The Division Bench after examining the concept of "wakf", and its meaning in Islamic Law stated the legal postition as to the nature of the wakf property:
"What is plain is that the motive in wakf is usually religious and its foundation endowed in perpetuity. In the eye of the law, the wakf property belongs to God and as such the dedication is both permanent and irrevocable. The property is detained or immobilished and no further transfers can be effected. The wakf property cannot thus be alienated by human beings for their own purposes. The wakf property is not alienable is the general rule."

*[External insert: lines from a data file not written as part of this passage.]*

Machine-learning estimates for known or invented materials (not first-principles results)

| crystal | symmetry | functional | Pugh's ratio B/G |
|---|---|---|---|
| orthorhombic In3PdRu2 | Cmmm | ML-r2SCAN meta-GGA | 2.21 |
| orthorhombic La2NiPb4Zn | Amm2 | ML-r2SCAN meta-GGA | 2.30 |
| cubic Au2Sn | Pa-3 | ML-r2SCAN meta-GGA | 5.77 |
| C10H12I4N2Pb | P21/c | ML-r2SCAN+rVV10 | 2.92 |
| tetragonal Cr5GeS2 | I4/mmm | ML-r2SCAN+rVV10 | 1.155 |
| cubic Be10Co15N4P6 | F-43m | ML-r2SCAN meta-GGA | 1.81 |
| orthorhombic BiMo2O7 | Pca2_1 | ML-r2SCAN meta-GGA | 1.82 |
| TiNbSe | P4/nmm | ML-r2SCAN+rVV10 | 1.52 |
| La2In3Sn3 | R-3m | ML-r2SCAN meta-GGA | 2.26 |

28. It is true that even a wrong decision constitutes res judicata. But so far as Exs. X-1 and X-2 are concerned, in our view, they do not constitute res judicata. It is essential that the plea of res judicata should be properly raised and it is imperative to identify the subjects in dispute in the subsequent litigation with those in the previous litigation. In O.S.No. 24 of 1962 - Ex.X-1 - the relief claimed was entirely different from the present one. The former suit (Ex.X-1) was laid on the premise that the suit properties were public trust properties and they were mismanaged and the relief prayed was for framing a scheme to manage the properties. The permission sought under Section 92 of the Code of Civil Procedure was negatived by the Advocate-General and so, the plaintiffs, after obtaining permission under Section 55 (2) of the Wakfs Act, laid the suit -O.S.No. 24 of 1962 (Ex.X-1). The subject matter of Ex.X-1 did not pertain to the inam or the nature thereof. Further, all the necessary parties were not impleaded in O.S.No. 24 of 1962; the State, in whom the title vested, not being a party to that litigation, no declaration could be given in respect of the nature of the inam. That suit also was not laid in a representative capacity; the permission of the court, a mandatory requirement, was not obtained. The permission granted by the Wakf Board under Section 55 (2) is of no consequence as the same would not be a substitute for the mandatory provisions contained in Order I, Rule 8 of the Code of Civil Procedure. That an inam cannot be treated as a private property and that properties covered by inam grants and wakfs cannot be alienated and Mutawallis and Mujavars are only Managers but not trustees are settled legal principles. For a decree to be binding on the entire public, not only the subject should be same but specific permission should be obtained from the court and these vital requirements are totally absent in Ex.X.-1. We, therefore, hold that the finding in Ex.X-1, as affirmed in Ex.X-2, does not constitute res judicata. The plaintiffs in the present suit were conscious of this lacuna in Ex.X-1 and, therefore, they have not taken, advisedly, the plea of res judicata and there was neither an issue nor adjudication in that regard.
29. The next question for our consideration is: whether the gift deed, Ex.A-1, executed by Chettabi is valid? As regards the truth of the execution of the gift deed, Ex.A-1, there is little doubt. The finding as to its genuineness was not questioned before us. We do not find any merit in the contention that under Muslim Law, there is an absolute bar for women to function as Mujavars or Mutawallis. We have already referred to the Division Bench judgment of this court in L.P.A.No. 5 of 1970 wherein it was held that a Muslim woman is competent to perform Moharrum. It, therefore, follows that Chettabi did not suffer from any legal disability to function as a Mutawalli. But the more important aspect is: whether, in law, she was entitled to execute a gift deed in respect of inam properties. Our answer is emphatically in the negative. The right of Chettabi as a Mutawalli or Muzavir was only to manage the properties to the extent of her 1/3rd share. The inam was not a personal grant but one in favour of the institution. Even in respect of personal grants burdened with service, the grantees or their descendants had no power to alienate. The wakf properties which are vested in God Almighty could not be sold by a Mutawalli or Muzavar as held by this court in L.P.A.No. 5 of 1970, adverted to supra. Further, under Section 6 (d) of the Transfer of Property Act, an interest in property restricted in its enjoyment to the owner personally, cannot be transferred by him. Inam lands - both granted in favour of an institution or personal grants burdened with service - cannot be alienated.